Exercise aim —
According to the opinion piece on seasonal eating, over how many weeks does the CSA box season run?

Image Credit: SUBMITTED/Chris George
August 14, 2018 - 12:09 PM

 


OPINION


The global food system is amazing. We have created a process that can put enormous diversity of food onto any plate in our province, assuming the plate will be sliding in front of someone who can afford to pay. 

Do you want lamb with fresh mango chutney? A trip to the grocer and a couple of hours in the kitchen will do it. Do you want zucchini in January? Simplicity itself as the summer squash is now a staple of produce departments across our province.

The system has transcended both time and place but at a cost. I think we need to have a hard look at what we eat and go back to eating a seasonal diet.

This is the first year that our household has participated in a CSA box program. In exchange for a one-time payment in early spring we are treated to a diverse and tasty box of produce each week over the 15 week season. Every single vegetable is fresh and in season. It travels from Golden Ears Farm in Chase to Sorrento, where I pick it up.

Data segment —

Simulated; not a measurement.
{"formula": "SrSO4", "space_group": "Pnma", "property": "point defect", "of": {"defect": "C on O's site", "site": ["O", "4c", 0.4057, 0.25, 0.9095]}, "method": {"name": "HSE06 supercell at one k-point, with the atoms held where r²SCAN left them after a search in PBEsol, and corrected for its size", "program": "VASP 6.6.1, with our DFT code for the band gap and the permittivities, and pydefect 0.10.1 for the correction", "known_error": "Only two deep acceptors' levels were checked, which were 0.06 and 0.13 eV deeper than measured; it binds localised holes less deeply than our study in r²SCAN, by up to 2 eV in the widest gaps."}, "notes": ["The remaining notes are on the crystal's structure and ground state.", "The gap in r²SCAN is typically 20 to 30% too narrow, by our tests."], "caution": "Some of these results are doubtful; see the notes after them.", "values": {"host_band_gap_eV": 8.09, "stable_charges": null, "transition_levels": [{"charges": "+4/+2", "above_valence_band_eV": null, "below_conduction_band_eV": null}, {"charges": "+2/0", "above_valence_band_eV": 2.94, "below_conduction_band_eV": 5.15}, {"charges": "0/-1", "above_valence_band_eV": 4.69, "below_conduction_band_eV": 3.41}, {"charges": "-1/-2", "above_valence_band_eV": 4.76, "below_conduction_band_eV": 3.34}]}, "structure": {"cell": {"a": 8.361, "b": 5.353, "c": 6.883}, "sites": [["Sr", "4c", 0.1838, 0.25, 0.1572], ["S", "4c", 0.0629, 0.25, 0.6842], ["O", "4c", 0.1952, 0.25, 0.542], ["O", "4c", 0.4057, 0.25, 0.9095], ["O", "8d", 0.0781, 0.0249, 0.8104]], "relaxed_in": "r²SCAN", "starting_structure": "a measured one from the Crystallography Open Database"}, "ground_state": {"method": "r²SCAN", "program": "our DFT code", "energy_above_hull_meV_per_atom": 0, "magnetic_order": "none"}, "notes_on_the_results": {"notes": ["Charges from +4 to −2 were calculated, in a supercell of 96 atoms whose images lie 10.8 Å apart. There, at one mean-value k-point, away from Γ, VASP relaxed 27 defect structures with PBEsol, and then, with r²SCAN, the best at each charge that the defect held. A relaxation stops, often at its first step in the second functional, once it is predicted to gain under 4 meV more in the first or 8 meV in the second, and that gain is counted. One that runs out of steps may have up to 50 meV left. The size correction (after Kumagai and Oba) uses a static permittivity of 8 to 38 by axis. Of three sites it is on the one that is lowest at a charge of −2, by 0.14 and 0.26 eV in PBEsol. Its other charges were started only there, and on another site its levels may differ.", "VASP then ran HSE06 on seven of the defect's structures and on the perfect cell, with the atoms held. Those are the states that were stable in r²SCAN or might become so, and the hybrid hasn't tested any other charge. The valence-band top is the perfect cell's highest level, moved by r²SCAN's step from its k-point to the true top, and the gap of 8.1 eV is HSE06's by our DFT code.", "As the Fermi level rises through the gap, the defect's charge seems to go from +4 to +2, then 0, then −1, then −2. (+4/+2) isn't settled: at a charge of +3, its electron might trap itself in so polar a crystal, and no distortion that would trap it was calculated. Whatever that state's energy, the charges +4 and +2 cross 1.46 eV above the valence-band top and 6.64 eV below the conduction-band bottom. The charge of +2 may not be stable at all, since the state at a charge of +3 may lie lower. (+2/0) lies 2.94 eV above the valence-band top and 5.15 eV below the conduction-band bottom. It takes more than one electron at once (negative U), and there the charge +1 lies 0.16 eV higher. (0/−1) lies 4.69 eV above the valence-band top and 3.41 eV below the conduction-band bottom. (−1/−2) lies 4.76 eV above the valence-band top and 3.34 eV below the conduction-band bottom.", "Counting from the valence-band top, the study from r²SCAN's energies, in the same gap, has (+4/+2) unsettled at 1.52 eV; (+2/+1) at 2.64 eV; (+1/0) at 2.82 eV; (0/−1) unsettled at 4.36 eV; (−1/−2) at 5.03 eV. That study's energy at a charge of −1 isn't plain r²SCAN's, whose self-interaction tends to spread a carrier. The trapped hole's energy is taken from its orbital, as calculated in the same structure without that carrier.", "At a charge of −2, it has 1 S at 1.53 Å, where O had 1 S at 1.46 Å. At a charge of −1, with one unpaired electron and 67% of the atoms' spin on one C, it has 1 S at 1.58 Å, where O had 1 S at 1.46 Å. At a charge of 0, it has 1 O at 1.24 Å, where O had 1 S at 1.46 Å (of which 1 S is now 1.84 Å away), and one O atom has moved 1.8 Å towards the defect's site. At a charge of +2, it has 2 O at 1.44 to 1.53 Å, where O had 1 S at 1.46 Å (of which 1 S is now 1.80 Å away), and lies 0.6 Å off the site, and 2 O atoms have moved 1.4 to 1.5 Å off their sites. At a charge of +4, it has 2 O at 1.28 Å, where O had 1 S at 1.46 Å (of which 1 S is now 1.80 Å away), and lies 0.6 Å off the site, and 4 O atoms have moved 1.3 to 1.6 Å off their sites.", "At a charge of −1, HSE06 leaves a force of 1.3 eV/Å, net of any in the perfect cell, on an atom, so that state might gain up to some tenths of an eV by relaxing. With self-interaction taken out, the study in r²SCAN traps a hole 5.03 eV from the valence-band top, at a charge of −1. Methods can differ by half an eV or more on such a carrier, even on one structure.", "No charge more positive than +4 was calculated, though it may reach one, so a level may be missing. Only the nearest neighbours are listed, so longer bonds may be left out.", "The charge −1 is stable by only 0.03 eV, which is within this method's error, so it may not be stable at all. HSE06 often makes so wide a gap too narrow, by a few tenths of an eV or, in the widest, by over 2 eV, so levels may lie further from one edge or both than is given, and one just inside the true gap may be missed.", "Another form of this crystal is 2 meV per atom lower, so this one may be unstable to a distortion that this supercell can't hold."]}, "run_times": {"this_property": ["Our DFT code, r²SCAN single point (24 atoms, 36 k-points): 10 s on 4 vCPUs (AMD EPYC).", "Our DFT code, HSE06 single point with band energies (24 atoms, 24 k-points, bands at 3 k-points): 70 s on 16 vCPUs (AMD EPYC).", "Our DFT code, r²SCAN single point with band energies (24 atoms, 90 k-points, bands at 4 k-points): 19 s on 4 vCPUs (AMD EPYC).", "Our DFT code, r²SCAN DFPT Γ-point phonons, permittivity and Born charges with their ground state (24 atoms, 36 k-points, further k-points of its own for the field's response): 47 s on 16 vCPUs (AMD EPYC).", "pydefect, finite-size charge corrections, 41 runs: 2 to 8 s each on 4 vCPUs (AMD EPYC), summing to 2.1 min.", "Its runs, timed or not, include those on the perfect crystal, and the semilocal search for the defect's structures."]}}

Answer box —
15 weeks